Do you ever think that your soul is made up of thousands of tiny pieces?
I often do. And when bad things happen, like betrayal, or mistakes, or hurt, i can just feel one of those pieces fall away. Sometimes it's just a little piece, like the middle of a jigsaw puzzle - it's annoying that it's gone, but you can still see the bigger picture. Other pieces are bigger, like the edges, or the corners - without them, you feel like you're floating a little, unable to be completed.
I wonder how many pieces there are in my soul? I wonder how many pieces i've lost - because eventually, when you've lost all your middle pieces, you're not whole any more. Will there be a warning sign? Maybe a loud siren, and words flashing before your eyes - Careful! You've only got 10 pieces of your soul left!

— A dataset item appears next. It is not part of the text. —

["Nb", 0.6621, 0.3372, 0.7228], ["O", 0.6862, 0.049, 0.85], ["O", 0.5075, 0.014, 0.7649], ["O", 0.8681, 0.3542, 0.6639], ["O", 0.06, 0.9525, 0.866], ["O", 0.5096, 0.2325, 0.7925], ["Nb", 0.6055, 0.9274, 0.9381], ["O", 0.9891, 0.5335, 0.9028], ["Nb", 0.1138, 0.1244, 0.8459], ["O", 0.5553, 0.651, 0.6511], ["O", 0.3262, 0.6353, 0.9646], ["O", 0.2455, 0.4772, 0.9116], ["O", 0.149, 0.5004, 0.6612], ["O", 0.5038, 0.7444, 0.9225], ["Si", 0.2753, 0.733, 0.8541], ["O", 0.4904, 0.4705, 0.6107], ["O", 0.4311, 0.8326, 0.8673], ["O", 0.9792, 0.2982, 0.9165], ["Si", 0.3312, 0.6829, 0.7944], ["O", 0.9918, 0.9694, 0.9634], ["N", 0.9696, 0.5498, 0.7615], ["Si", 0.8352, 0.5858, 0.7664], ["O", 0.4347, 0.4241, 0.9167], ["O", 0.6242, 0.8421, 0.6144], ["Nb", 0.9637, 0.763, 0.6881], ["O", 0.1664, 0.7849, 0.8639], ["O", 0.7399, 0.5224, 0.7379], ["Nb", 0.3654, 0.8451, 0.6892], ["O", 0.4967, 0.5067, 0.9628], ["N", 0.3235, 0.2146, 0.8737], ["O", 0.284, 0.0527, 0.7683], ["N", 0.5069, 0.7709, 0.7909], ["O", 0.7355, 0.5065, 0.7929], ["O", 0.7251, 0.5101, 0.9223], ["N", 0.0242, 0.4793, 0.7116], ["Si", 0.0099, 0.4854, 0.6773], ["O", 0.6992, 0.3627, 0.6136], ["O", 0.2772, 0.9075, 0.6641], ["O", 0.2635, 0.7062, 0.7663]]}, "structure_after_r2scan": {"lattice_angstrom": [[9.567, 5.524, 0.0], [-9.567, 5.524, 0.0], [0.0, 0.0, 48.656]], "sites_fractional": [["Ga", 0.0073, 0.5011, 0.5767], ["Ga", 0.1668, 0.8391, 0.5774], ["Ga", 0.9976, 0.0006, 0.5763], ["Ga", 0.1673, 0.3353, 0.5761], ["Ga", 0.339, 0.6703, 0.5802], ["Ga", 0.3343, 0.1681, 0.5755], ["Ga", 0.4997, 0.4981, 0.5748], ["Ga", 0.6637, 0.8308, 0.5778], ["Ga", 0.4965, 0.996, 0.5754], ["Ga", 0.6705, 0.3378, 0.5751], ["Ga", 0.8387, 0.6705, 0.5778], ["Ga", 0.8269, 0.163, 0.5774], ["N", 0.1728, 0.6736, 0.5651], ["N", 0.3308, 0.0022, 0.5627], ["N", 0.1669, 0.1692, 0.564], ["N", 0.332, 0.5018, 0.5634], ["N", 0.4991, 0.8309, 0.5631], ["N", 0.502, 0.3313, 0.5622], ["N", 0.6691, 0.6659, 0.5642], ["N", 0.8294, 0.9988, 0.5642], ["N", 0.6636, 0.1661, 0.5633], ["N", 0.8411, 0.5044, 0.5639], ["N", 0.0019, 0.8364, 0.5626], ["N", 0.9971, 0.3274, 0.5637], ["Ga", 0.1687, 0.6686, 0.5243], ["Ga", 0.3325, 0.9999, 0.523], ["Ga", 0.1665, 0.167, 0.5234], ["Ga", 0.3329, 0.501, 0.5235], ["Ga", 0.4993, 0.832, 0.5235], ["Ga", 0.5003, 0.3327, 0.5226], ["Ga", 0.6678, 0.6673, 0.5238], ["Ga", 0.8323, 0.9996, 0.5238], ["Ga", 0.6662, 0.1664, 0.5233], ["Ga", 0.8352, 0.5017, 0.5236], ["Ga", 0.0005, 0.8335, 0.5232], ["Ga", 0.9993, 0.332, 0.5235], ["N", 0.0, 0.5, 0.5101], ["N", 0.1667, 0.8333, 0.5101], ["N", 0.0, 0.0, 0.5101], 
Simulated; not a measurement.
{"conductor": "Mo (bcc)", "boundary": "Σ19 (116)[1-10] symmetric tilt boundary", "disorientation_deg": 26.5, "guest": "F", "series": ["The resistance that guests add to the Σ19 (116)[1-10] symmetric tilt boundary of Mo (bcc)", "The resistance that F adds to conductors' grain boundaries"], "method": "Landauer transmission at zero bias between two semi-infinite perfect crystals, from plane-wave PAW DFT in our DFT code, in r²SCAN, PBEsol and LAK (the meta-GGA of Lebeda, Aschebrock and Kümmel), all on one structure. The junction's potential comes from a slab of 98 atoms, with about 15 Å or more of each crystal, k-points that span 38 Å or more, a Gaussian smearing of 0.1 eV and no search for lower electronic states. Each crystal's potential comes from a bulk run of its own. The plane waves fade out smoothly around 570 eV in r²SCAN, 510 eV in PBEsol and 570 eV in LAK. The conductance per area, G, is averaged over the electrons' energies at 300 K, with the atoms at rest, and is summed over 755 inequivalent k-points in r²SCAN, which the program refined. With G₁ and G₂ the perfect crystals' ballistic conductances, the specific resistance is 1/G − (1/G₁ + 1/G₂)/2, a formula that takes the arriving electrons' directions to be randomised. 1 fΩ m² is 10⁻¹⁵ Ω m². Those sizes and methods are of the cell with 3.27 guests per nm². The clean boundary has the same cutoffs, in its own repeat.", "structure_found_by": "The clean boundary is flat, ordered and at 0 K. 2,052 trials on interatomic potentials, ranked by the learned potential PET-MAD, proposed its forms. r²SCAN relaxed the best in a periodic bicrystal, whose boundaries are about 14 Å apart, and this is the lowest that ended soundly, or the simplest that ties with it. It was then set between two perfect crystals at r²SCAN's lattice, which were held at the offset of that bicrystal's grains, and r²SCAN relaxed the 20 Å between them again, in a slab with about 7 Å or more of each. At 1.63 guests per nm², a learned potential proposed the guest's sites, r²SCAN relaxed 9 of them, and the lowest sound one was taken. Each denser cell starts from that site in a smaller repeat, with no new search, so it needn't be the lowest form at its coverage, and whether it would form wasn't calculated. Every cell was relaxed as a bicrystal with guests at one of its two boundaries, whose grains could part and slide, and then between perfect crystals as the clean one was. The guests are an ordered array, and not a random one. The dilute guest had no moment over 0.1 μB, so no cell has spin.", "tests": "On 15 ordered grain boundaries in 11 conductors, 25 Å of each crystal in the slab changed the resistance by at most 0.5%. We also tested leaving out the program's second, refined self-consistent run. After a Gaussian smearing of 0.1 eV, that changed the resistance by about 1% at most in 15 boundaries of elemental metals, but by 5.5% in copper's coherent twin, which reflects only 3%, and by up to 10% in compounds. With Fermi–Dirac occupations at 300 K and k-points that span 57 Å, it changed by at most 2.5% in 18 small boundaries of six compounds, which include that worst one. Relaxing a region about 10 Å thicker around each of those boundaries changed its resistance by at most 2%. As a second code, SIESTA with TBtrans repeated 103 of our smaller ordered boundaries in PBEsol, on the same structures and by the same formula. Of those, 45 had a guest, and 86 were drawn at random. It gave no result on 1 more. It hadn't finished 12 more. Our DFT code's whole resistance differed from SIESTA's by a median 1.3%, and by at most 20%. In seven null tests, in which the guest was the host's own atom in a shaken supercell, the resistance came within 1.5% of the clean boundary's, and our margin for a real change is twice that. Without the refined run, what the guests add in the main method moved by a median 0.2% of the clean boundary's resistance, and by at most 3%, in 51 cells of 19 cases. A null test at copper's coherent twin was then 3.6% off, so without that run the margin is 7% at a boundary that reflects under a tenth.", "lab_check": "We found no usable measurement of what a known amount of an impurity adds to a boundary's resistance. On elemental metals' clean boundaries this method missed its lab check, as in earlier studies, since real polycrystals resisted up to several times as much.", "the_dilute_site": {"about": "In r²SCAN, PBEsol and RPBE, on r²SCAN's structures, scaled to each method's lattice, at a fixed length and at 0 K. A negative energy favours the boundary over the guest's lowest site in the bulk. In 20 tests, twice the area moved such an energy by about 0.04 eV on average (3 to 6% of the mean size), and by 0.2 eV at most. The lab check above isn't of these energies.", "sort": "an added atom", "distance_from_the_boundary's_plane_A": 0.54, "segregation_energy_eV": {"r²SCAN": -3.15, "PBEsol": -3.07, "RPBE": -2.9}}, "by_coverage": [{"guests_per_nm2": 1.63, "guests'_spacing_along_their_rows_and_between_those_A": [8.2, 7.5], "doubts": ["Some of these results are doubtful; see the notes after them."], "results": {"r²SCAN": {"specific_resistance_fOhm_m2": 0.97, "conductance_per_fOhm_m2": 0.5617, "perfect_crystal's_ballistic_conductance_per_fOhm_m2": 1.23, "percent_of_channels_reflected": 54.5, "program's_estimate_of_the_k_sum's_error_in_the_conductance_percent": 0.8}, "PBEsol": {"specific_resistance_fOhm_m2": 0.922, "conductance_per_fOhm_m2": 0.5852, "perfect_crystal's_ballistic_conductance_per_fOhm_m2": 1.27, "percent_of_channels_reflected": 54.0, "program's_estimate_of_the_k_sum's_error_in_the_conductance_percent": 0.8}, "LAK": {"specific_resistance_fOhm_m2": 1.03, "conductance_per_fOhm_m2": 0.5351, "perfect_crystal's_ballistic_conductance_per_fOhm_m2": 1.19, "percent_of_channels_reflected": 55.0, "program's_estimate_of_the_k_sum's_error_in_the_conductance_percent": 0.7}}, "clean_boundary's_specific_resistance_fOhm_m2": {"r²SCAN": 0.851, "PBEsol": 0.82, "LAK": 0.897}, "added_resistance_fOhm_m2": {"r²SCAN": 0.119, "PBEsol": 0.102, "LAK": 0.132}, "added_as_percent_of_the_clean": {"r²SCAN": 14, "PBEsol": 12, "LAK": 15}, "agreement": "All 3 methods with a value have it raise the resistance, by 12% to 15%.", "in_r²SCAN": {"guest's_neighbours_within_1.25_times_its_shortest_bonds_A": {"Mo": [2.21, 2.32, 2.32, 2.32, 2.81, 2.82]}, "widening_over_the_clean_boundary_A": 0.08, "grains'_slide_from_the_start_A": 0.06, "largest_change_in_a_distance_under_3.5_A_from_the_start_A": 0.04, "guest's_Bader_charge_e": -0.83}, "notes_on_the_results": {"doubts": ["In r²SCAN and PBEsol and LAK this cell or the clean one lacks the second, refined self-consistent run, so their difference is less sure."]}}, {"guests_per_nm2": 3.27, "guests'_spacing_along_their_rows_and_between_those_A": [4.5, 6.9], "doubts": ["Some of these results are doubtful; see the notes after them."], "results": {"r²SCAN": {"specific_resistance_fOhm_m2": 0.928, "conductance_per_fOhm_m2": 0.5767, "perfect_crystal's_ballistic_conductance_per_fOhm_m2": 1.24, "percent_of_channels_reflected": 53.5, "program's_estimate_of_the_k_sum's_error_in_the_conductance_percent": 0.8}, "PBEsol": {"specific_resistance_fOhm_m2": 0.915, "conductance_per_fOhm_m2": 0.5883, "perfect_crystal's_ballistic_conductance_per_fOhm_m2": 1.27, "percent_of_channels_reflected": 53.8, "program's_estimate_of_the_k_sum's_error_in_the_conductance_percent": 0.8}, "LAK": {"specific_resistance_fOhm_m2": 0.948, "conductance_per_fOhm_m2": 0.5606, "perfect_crystal's_ballistic_conductance_per_fOhm_m2": 1.2, "percent_of_channels_reflected": 53.1, "program's_estimate_of_the_k_sum's_error_in_the_conductance_percent": 0.9}}, "clean_boundary's_specific_resistance_fOhm_m2": {"r²SCAN": 0.851, "PBEsol": 0.82, "LAK": 0.897}, "added_resistance_fOhm_m2": {"r²SCAN": 0.077, "PBEsol": 0.095, "LAK": 0.051}, "added_as_percent_of_the_clean": {"r²SCAN": 9, "PBEsol": 12, "LAK": 6}, "agreement": "All 3 methods with a value have it raise the resistance, by 6% to 12%.", "in_r²SCAN": {"guest's_neighbours_within_1.25_times_its_shortest_bonds_A": {"Mo": [2.15, 2.16, 2.21, 2.21]}, "widening_over_the_clean_boundary_A": 0.28, "grains'_slide_from_the_start_A": 0.49, "largest_change_in_a_distance_under_3.5_A_from_the_start_A": 1.12, "guest's_Bader_charge_e": -0.81}, "notes_on_the_results": {"doubts": ["From its start at the searched site the grains slid by 0.5 Å, and neighbours' distances changed by up to 1.1 Å. So the boundary has changed its form, and the added resistance includes that.", "In r²SCAN and PBEsol and LAK this cell or the clean one lacks the second, refined self-consistent run, so their difference is less sure."]}}], "the_boundary": {"about": "In r²SCAN, for the clean boundary in the periodic bicrystal. A bond joins atoms within 3.8 Å. An atom is disturbed if its neighbours lie, as a root mean square, over a tenth of the shortest bond from their places in either grain.", "lattice_constants_A": [3.151, 3.151, 3.151], "energy_J_m2": 2.155, "excess_volume_A3_per_A2": 0.3, "repeat's_area_A2": 30.6, "the_boundary's_plane_is": "no mirror or glide plane", "disturbed_atoms_per_nm2": 32.7, "net_bonds_missing_per_nm2": 13.1, "shortest_distances_A": {"bicrystal": {"Mo–Mo": 2.55}, "bulk": {"Mo–Mo": 2.73}}}, "structure_at_3.27_guests_per_nm2": {"guest's_place_among_the_atoms_between_counted_from_0": 22, "repeat_in_the_plane_A": [[4.4559, 0.0, 0.0], [0.0, 6.867, 0.0]], "lower_crystal": {"fills_the_heights_below_A": 4.0, "vectors_A": [[-4.4559, 0.0, 0.0], [0.0, -6.867, 0.0], [2.2279, 2.1685, 0.5111]], "atoms_A": [["Mo", 3.36, 3.516, 6.812]]}, "atoms_between_A": [["Mo", 1.131, 6.407, 4.258], ["Mo", 3.36, 1.713, 4.761], ["Mo", 1.131, 3.88, 5.28], ["Mo", 3.358, 6.049, 5.788], ["Mo", 1.13, 1.35, 6.304], ["Mo", 3.358, 3.518, 6.813], ["Mo", 1.13, 5.69, 7.327], ["Mo", 3.356, 0.991, 7.827], ["Mo", 1.13, 3.154, 8.355], ["Mo", 3.357, 5.327, 8.847], ["Mo", 1.129, 0.62, 9.384], ["Mo", 3.359, 2.789, 9.891], ["Mo", 1.129, 4.964, 10.378], ["Mo", 3.357, 0.279, 10.888], ["Mo", 1.131, 2.434, 11.438], ["Mo", 3.358, 4.632, 11.881], ["Mo", 1.129, 6.779, 12.446], ["Mo", 3.363, 2.057, 12.986], ["Mo", 1.136, 4.263, 13.395], ["Mo", 3.301, 6.368, 13.892], ["Mo", 1.253, 1.764, 14.674], ["Mo", 3.409, 3.911, 14.812], ["F", 0.091, 0.103, 15.545], ["Mo", 1.225, 3.902, 16.271], ["Mo", 3.381, 1.761, 16.418], ["Mo", 1.336, 6.361, 17.195], ["Mo", 3.498, 4.252, 17.693], ["Mo", 1.271, 2.046, 18.101], ["Mo", 3.506, 6.771, 18.639], ["Mo", 1.277, 4.625, 19.203], ["Mo", 3.504, 2.428, 19.648], ["Mo", 1.278, 0.277, 20.198], ["Mo", 3.506, 4.961, 20.712], ["Mo", 1.275, 2.785, 21.195], ["Mo", 3.505, 0.618, 21.704], ["Mo", 1.277, 5.324, 22.24], ["Mo", 3.504, 3.153, 22.733], ["Mo", 1.279, 0.993, 23.257], ["Mo", 3.505, 5.693, 23.765], ["Mo", 1.278, 3.517, 24.272]], "upper_crystal": {"fills_the_heights_above_A": 24.529, "vectors_A": [[4.4559, 0.0, 0.0], [0.0, 6.867, 0.0], [-2.2279, -2.1685, 0.5111]], "atoms_A": [["Mo", 3.505, 0.627, 21.718]]}}, "run_times": ["r²SCAN relaxation between two leads, in our DFT code (67 atoms): 13 s on one H200.", "r²SCAN relaxation of a bicrystal and its third vector, in our DFT code, 2 runs (108 to 109 atoms): 172 to 391 s each on 32 vCPUs (AMD EPYC, Intel Xeon).", "r²SCAN relaxation between two leads, in our DFT code, 2 runs (68 to 135 atoms): 147 to 479 s each on 32 vCPUs (AMD EPYC).", "r²SCAN transmission in our DFT code, 3 runs (97 to 195 atoms): 1,121 to 8,514 s each on 32 vCPUs (AMD EPYC, Intel Xeon).", "PBEsol transmission in our DFT code, 3 runs (97 to 195 atoms): 606 to 13,425 s each on 32 vCPUs (AMD EPYC, Intel Xeon).", "LAK transmission in our DFT code, 3 runs (97 to 195 atoms): 2,414 to 14,053 s each on 32 vCPUs (AMD EPYC 9755, Intel Xeon).", "r²SCAN relaxation of a bicrystal and its third vector, in our DFT code, 2 runs (54 to 55 atoms): 85 to 450 s each on 16 vCPUs (AMD EPYC, Intel Xeon)."]}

I wonder if there's a way to get the pieces back. In my mind, i think that maybe we can find pieces somewhere; but they won't be the same as the ones that were lost. Imagine getting your Mickey Mouse and Winnie-The-Poo puzzles mixed up, but somehow managing to fit the pieces together. You'll end up with a mismatched soul. It's still functional, it could be whole again, but it will never be as perfect as it was when you were born, before you lost any of the pieces.
I've always thought that, somewhere out there, there's someone that i'll meet, who'll just fill all of the holes in my soul. All of the missing pieces wouldn't matter anymore, i wouldn't feel their loss - i'd be whole again and my soul would be like a patchwork quilt; mismatched, but happy. I can't wait. Hopefully, this person will come before i've lost so many pieces that i'm just a few scattered puzzle pieces in a box labelled 'Annabel's Soul'.
1 comment:
I don't know if its a good idea to look to perfect yourself with somebody else. They're some pretty unrealistic expectations to labour somebody with and things wouldn't be good when they inevitably fail to meet them. I think people should be comfortably functioning as an independent entity before they have a relationship with somebody else.